§ **Goal of the exercise**:
Check these three statements against the forum thread below about a bullet striking a block, answering yes or no for each and quoting the words that decide it. 1. The block has a mass of 20g. 2. The spring is compressed up to 10cm after the collision. 3. According to imron07, the acceleration is constant.

Top of Document excerpt

## ashna 3 years ago A bullet of mass 20g strikes a block of mass 980g with a velocity V and is embedded with it . The block is in contact of a spring whose force-constant is 100N/M. After the collision the spring is compressed upto 10cm . find (a) the velocity of the block after collision (b) magnitude of the velocity v of the bullet (c) loss in KE due to the collision.

1. ashna

use v^2 - u^2 / 2as formula ?

2. ashna

then ?

3. imron07

Okay, while waiting for yahoo, let me give a clue:

4. ashna

okay

5. imron07

You cannot use v^2=blah-blah 2as formula because the acceleration here is not constant. Use conservation of energy instead: Kinetic energy+potential energy of the system is conserved.

6. ashna

okay

7. imron07

Did you get what i mean or just saying okay :)

8. imron07

For potential energy, use spring's potential. What is the kinetic energy + potential energy of the system after collition?

Bottom of Document excerpt
Top of Data below

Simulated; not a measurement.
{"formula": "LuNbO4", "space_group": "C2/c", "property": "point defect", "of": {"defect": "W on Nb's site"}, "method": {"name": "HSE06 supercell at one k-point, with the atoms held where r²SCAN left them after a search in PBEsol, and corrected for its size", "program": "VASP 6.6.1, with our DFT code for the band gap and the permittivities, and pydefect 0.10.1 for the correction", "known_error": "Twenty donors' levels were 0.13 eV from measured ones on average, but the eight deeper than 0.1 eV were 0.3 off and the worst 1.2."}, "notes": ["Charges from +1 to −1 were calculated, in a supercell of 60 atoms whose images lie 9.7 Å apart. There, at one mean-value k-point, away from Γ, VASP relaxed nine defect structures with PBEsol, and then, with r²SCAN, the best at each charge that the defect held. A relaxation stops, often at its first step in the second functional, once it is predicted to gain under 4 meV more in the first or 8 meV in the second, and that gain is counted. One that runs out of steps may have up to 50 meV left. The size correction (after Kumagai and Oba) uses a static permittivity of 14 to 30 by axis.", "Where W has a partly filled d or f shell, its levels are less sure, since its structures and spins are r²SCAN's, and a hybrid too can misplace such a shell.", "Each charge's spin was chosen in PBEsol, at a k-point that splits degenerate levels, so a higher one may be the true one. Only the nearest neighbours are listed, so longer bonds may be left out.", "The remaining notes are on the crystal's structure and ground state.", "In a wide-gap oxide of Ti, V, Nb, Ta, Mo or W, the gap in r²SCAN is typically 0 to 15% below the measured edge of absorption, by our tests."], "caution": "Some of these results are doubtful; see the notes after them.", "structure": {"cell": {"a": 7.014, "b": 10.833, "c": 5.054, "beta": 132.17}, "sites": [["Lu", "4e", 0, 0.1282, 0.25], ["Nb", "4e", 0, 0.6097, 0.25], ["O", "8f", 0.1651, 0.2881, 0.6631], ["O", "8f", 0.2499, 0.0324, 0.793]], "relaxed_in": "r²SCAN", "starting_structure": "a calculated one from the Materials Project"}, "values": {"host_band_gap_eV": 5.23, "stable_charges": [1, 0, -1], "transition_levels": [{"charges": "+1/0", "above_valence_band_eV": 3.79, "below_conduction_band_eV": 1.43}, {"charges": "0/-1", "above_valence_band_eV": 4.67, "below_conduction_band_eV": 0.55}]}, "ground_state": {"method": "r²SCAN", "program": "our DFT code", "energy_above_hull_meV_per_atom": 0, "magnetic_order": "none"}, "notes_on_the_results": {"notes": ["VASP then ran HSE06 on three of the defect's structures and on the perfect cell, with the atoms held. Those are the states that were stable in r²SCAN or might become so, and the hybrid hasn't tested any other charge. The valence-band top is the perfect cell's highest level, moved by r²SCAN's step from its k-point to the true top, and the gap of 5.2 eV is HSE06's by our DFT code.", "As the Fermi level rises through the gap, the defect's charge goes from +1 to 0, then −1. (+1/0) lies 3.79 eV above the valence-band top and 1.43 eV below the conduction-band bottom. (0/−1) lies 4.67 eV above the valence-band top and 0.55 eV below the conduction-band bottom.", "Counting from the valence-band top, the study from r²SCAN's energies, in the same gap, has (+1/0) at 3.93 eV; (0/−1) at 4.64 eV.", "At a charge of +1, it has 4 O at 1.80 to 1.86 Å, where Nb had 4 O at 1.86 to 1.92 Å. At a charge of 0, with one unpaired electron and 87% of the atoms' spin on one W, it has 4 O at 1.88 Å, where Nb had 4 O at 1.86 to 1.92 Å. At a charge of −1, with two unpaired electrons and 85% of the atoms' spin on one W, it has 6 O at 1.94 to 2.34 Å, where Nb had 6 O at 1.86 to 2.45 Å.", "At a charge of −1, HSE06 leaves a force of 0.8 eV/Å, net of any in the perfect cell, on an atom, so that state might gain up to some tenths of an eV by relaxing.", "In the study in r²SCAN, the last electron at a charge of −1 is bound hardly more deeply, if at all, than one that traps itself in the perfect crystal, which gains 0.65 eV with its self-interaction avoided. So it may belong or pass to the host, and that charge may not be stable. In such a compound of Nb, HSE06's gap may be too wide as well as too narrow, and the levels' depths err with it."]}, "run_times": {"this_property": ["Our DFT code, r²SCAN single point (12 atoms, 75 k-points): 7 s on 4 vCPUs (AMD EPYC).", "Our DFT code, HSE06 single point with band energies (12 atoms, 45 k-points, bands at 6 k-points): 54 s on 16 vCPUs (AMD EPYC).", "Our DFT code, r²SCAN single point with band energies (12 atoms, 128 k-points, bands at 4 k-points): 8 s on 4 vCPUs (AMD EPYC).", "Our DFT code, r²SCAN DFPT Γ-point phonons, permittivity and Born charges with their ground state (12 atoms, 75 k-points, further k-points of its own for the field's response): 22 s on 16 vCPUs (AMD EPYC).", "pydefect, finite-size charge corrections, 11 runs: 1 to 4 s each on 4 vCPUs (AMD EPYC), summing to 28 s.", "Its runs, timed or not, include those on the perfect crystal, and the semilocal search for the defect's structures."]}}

Bottom of Data below

§ **Output of the exercise**:
1. No: "A bullet of mass 20g strikes a block of mass 980g"
2. Yes: "After the collision the spring is compressed upto 10cm"
3. No: "the acceleration here is not constant"